PROMPT -
Check the statements below against the review of The Black Tape. For each one, answer yes or no according to whether it agrees with the review, and quote the exact words that decide it.
1. The film was shot for an estimated $500,000.
2. The reviewer was impressed by how clear the dialogue was.
3. Names associated with the film appear on screen right from its opening.

EXTRACTED TEXT -
══════════

The Black Tape (Review)




Firstly, I ‘d just like to say thanks to Writer/Director Ramone Menon, for allowing me early access to his directorial debut “The Black Tape”, before its official release in October. It’s part Horror, part Crime/Mystery and was shot for an estimated $50,000. The Black Tape is about Alana and Robert Wilson (played by Elina Madison and Allen Marsh), along with their three children Stephanie, Paul and Mary (Melanie Thompson, Parker Coppins and Viktoria Paje). They live in a quite neighborhood in suburbia America, but their world is turned upside down when an intruder breaks in planning to document a home murder film. The film also stars Bryan Jackson and Cassi Ellis. I contacted Ramone after I saw a teaser trailer that looked quite different. I’m a big fan of the Home Invasion sub-genre and am always on the look out for something new and unique.



Concept’s similar to The Black Tape have been covered before, but I liked that Ramone made you believe this could have been just a random tape that anyone could find. Not until the end does anyone’s name associated with the film actually pop up. As you can see on the above poster artwork, its been shot, cut, scored and sequenced by its fictitious maker and that’s an original marketing campaign so to speak. We are shown a disclaimer at the beginning telling us what we’re about to watch hasn’t been doctored in any way. From the outset I was impressed by the clarity in the dialogue. It’s made all the more impressive by the style in which the film is shot. The viewer spends most of the running time watching from the Intruders POV (point of view). They often have a camera with them while they are stalking the family, all of that footage was pretty well shot. At our core, we all have that voyeuristic nature in us. We want to know what’s behind the door or what people’s secrets are. Ramone takes that approach in The Black Tape and it offers up its fair share of eerieness and paranoia. My perception of the intent here, seemed to be to add some artistic flare to what might have otherwise been your typical home invasion caper. After seeing the film, I can’t help but think a more straight forward approach would have been the correct route.

══════════

DATA UNDER STUDY -
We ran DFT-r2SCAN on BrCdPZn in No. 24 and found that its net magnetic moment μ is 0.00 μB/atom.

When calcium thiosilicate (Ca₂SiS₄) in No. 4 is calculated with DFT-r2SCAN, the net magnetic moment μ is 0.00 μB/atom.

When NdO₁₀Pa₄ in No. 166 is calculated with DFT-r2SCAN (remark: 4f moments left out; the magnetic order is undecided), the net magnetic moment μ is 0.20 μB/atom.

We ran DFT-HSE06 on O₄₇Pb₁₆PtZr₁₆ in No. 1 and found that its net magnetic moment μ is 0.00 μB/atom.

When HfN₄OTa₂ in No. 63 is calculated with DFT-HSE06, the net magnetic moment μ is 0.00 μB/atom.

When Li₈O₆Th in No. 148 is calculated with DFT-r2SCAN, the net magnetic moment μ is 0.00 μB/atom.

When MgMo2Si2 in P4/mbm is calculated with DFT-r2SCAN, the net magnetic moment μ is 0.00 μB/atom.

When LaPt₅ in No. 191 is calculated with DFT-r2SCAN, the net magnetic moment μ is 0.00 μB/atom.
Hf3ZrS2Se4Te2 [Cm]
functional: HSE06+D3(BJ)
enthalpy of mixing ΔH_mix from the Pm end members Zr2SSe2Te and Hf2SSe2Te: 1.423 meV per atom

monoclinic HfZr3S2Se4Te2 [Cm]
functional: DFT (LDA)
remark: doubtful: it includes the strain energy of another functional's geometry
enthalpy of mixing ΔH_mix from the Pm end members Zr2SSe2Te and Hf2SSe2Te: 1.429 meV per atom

══════════

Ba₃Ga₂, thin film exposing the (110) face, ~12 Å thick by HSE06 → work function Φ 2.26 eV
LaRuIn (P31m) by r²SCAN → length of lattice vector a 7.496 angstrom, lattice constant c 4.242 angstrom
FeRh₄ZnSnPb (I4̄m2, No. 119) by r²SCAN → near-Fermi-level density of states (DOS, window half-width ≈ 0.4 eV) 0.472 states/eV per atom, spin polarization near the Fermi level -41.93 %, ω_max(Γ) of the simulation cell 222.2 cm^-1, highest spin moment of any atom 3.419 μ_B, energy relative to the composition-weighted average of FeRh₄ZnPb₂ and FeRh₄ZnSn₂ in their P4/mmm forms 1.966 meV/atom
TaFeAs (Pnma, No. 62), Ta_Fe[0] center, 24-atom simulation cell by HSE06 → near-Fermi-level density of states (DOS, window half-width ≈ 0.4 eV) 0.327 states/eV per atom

══════════

FINAL ANSWER -
1. No: "was shot for an estimated $50,000"
2. Yes: "From the outset I was impressed by the clarity in the dialogue."
3. No: "Not until the end does anyone’s name associated with the film actually pop up."